ECONOMY

Turkey’s Q4 revenues in tourism fall 13 pct

ISTANBUL (Reuters) – Turkey’s key tourism industry, hit by regional instability, which discouraged foreign visitors, suffered a 12.9 percent drop in revenues at the end of last year, data showed this week. Revenues were down to $3.1 billion in the fourth quarter of 2006 from $3.5 billion a year earlier, the Turkish Statistics Institute said. The fall in fourth-quarter revenues in a sector that is vital for financing Turkey’s large current account deficit helped push full-year income down 7 percent to $16.85 billion from $18.15 billion in 2005. Among the 12.55 million foreign tourists who visited Turkey last year, per capita spending amounted to $728, compared with $752 a year earlier. The number of foreign tourists during the year fell 6.2 percent from a year earlier, the institute said last week. The summer season was hit by bomb attacks carried out by a Kurdish separatist group that killed three people and wounded several European tourists.
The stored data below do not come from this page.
First-principles data

| crystal | symmetry | system | method | remark | result | expt. |
|---|---|---|---|---|---|---|
| HgZn4S5 | R3m, #160 | - | PBE | - | electron effective mass 0.14 m₀ | - |
| Ge5Si3 | P3m1 | +1.6% uniaxial strain along [1-100], other dimensions held | PBE0 | - | calculated electronic band gap 1.52 eV | - |
| Hg2SeTe | P3m1 | -2.4% uniaxial strain along [11-20] | LDA | - | calculated electronic band gap 0.00 eV | - |
| SnS | Pnma, #62 | uniaxial strain ε = +1% along [001] | HSE06@PBE | - | calculated smallest direct gap 1.243 eV | unstrained SnS (orthorhombic puckered-layer (Pmcn), Pnma): smallest direct gap 1.28 eV (300 K, polarized reflection/transmission) |
| CrMnSe2 | Imm2, #44 | same cell size and shape as CrMnTe2 | PBE | - | magnetic moment 2.12 μB per atom | - |
| PbHfCSn | P3m1, #156 | - | rev-vdW-DF2 | - | DOS within ~0.4 eV of EF 0.443 states/eV per atom | - |
| B2 HfRu | Pm-3m | -3% biaxial strain in the (110) plane | MACE-MPA-0 (machine-learned potential) | - | lowest optical phonon frequency at Γ (imaginary shown as negative) 141.8 1/cm | - |
| CdAs | Pbca, #61 | (001)-plane biaxial strain: -0.8% | HSE06@PBE | - | calculated smallest direct gap 1.016 eV | - |
| Nb2O5 | Pmmn | - | r2SCAN+rVV10 | - | calculated smallest direct gap 3.420 eV | Nb2O5 (orthorhombic, Pbam): band gap 3.5 eV |
| AlTaSe4 | P-6m2, #187 | - | PBE+D3(BJ) | doubtful | DOS within ~0.4 eV of EF 0.686 states/eV per atom | - |
| GeSiO4 | Cmmm | +1% uniaxial strain along [010] | PBE | - | cell volume per atom 8.9 Å³/atom | - |
| Hf3Zr3Ti2O16 | C2 | - | PBE0 | - | calculated electronic band gap 5.79 eV | - |
| alpha-GeTe | - | - | LDA | - | cell volume per atom 25.7 Å³/atom | GeTe (Fm-3m): volume 27.16 Å³/atom (diffraction) |
| InAlGa2As2Bi2 | Pm, #6 | shear strain of +2.4% between the [001] and [010] directions | PBE | - | calculated electronic band gap 0.00 eV | - |
| AlSi2NbO8 | I-4m2, #119 | - | LDA | - | calculated electronic band gap 3.02 eV | - |
| NbRuB | P-62m, #189 | uniaxial strain ε = -3% along [11-20] | PBE | - | a 6.264 angstrom; cell parameter along the c axis 3.292 angstrom; mass density 9.272 g/cm³; mean nearest-neighbor separation 2.348 angstrom; shortest Ru–X distance (X in the first shell) 2.224 angstrom; maximum first-shell Ru–neighbour separation r_max 2.808 angstrom | - |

The group has threatened to turn Turkey into «hell.» Earlier in 2006, Turkey also suffered an outbreak of bird flu, and fears stemming from violent riots across the Middle East region over cartoons in a Danish magazine lampooning the Prophet Muhammad kept visitors away. Protests in Turkey were peaceful. Ankara had set a tourism revenue target of $20 billion last year as it looked to offset a current account deficit which amounted to $29.915 billion in the period from January to November 2006. 2007 expectations Analysts said the outlook for Turkey’s tourism industry remained uncertain in 2007 and would hinge on domestic politics and efforts to improve tourism infrastructure. Turkey faces presidential elections in May and general elections in November. «Quality dropped and customers began to be dissatisfied last year… However, if there are no extraordinary situations this year… it could be a better year,» the head of the Tourism Investors’ Association, Oktay Varlier, told Reuters. Turkey begins 2007 on rather uncertain footing after the murder of prominent Turkish Armenian editor Hrant Dink in Istanbul in a shooting widely reported abroad and blamed on ultra-nationalist fanaticism. «The picture that emerges from 2007 so far cannot be regarded as positive… There are two elections this year and the government could leave the sector out in the cold,» said Fehmi Kofteoglu, editor of a tourism newspaper.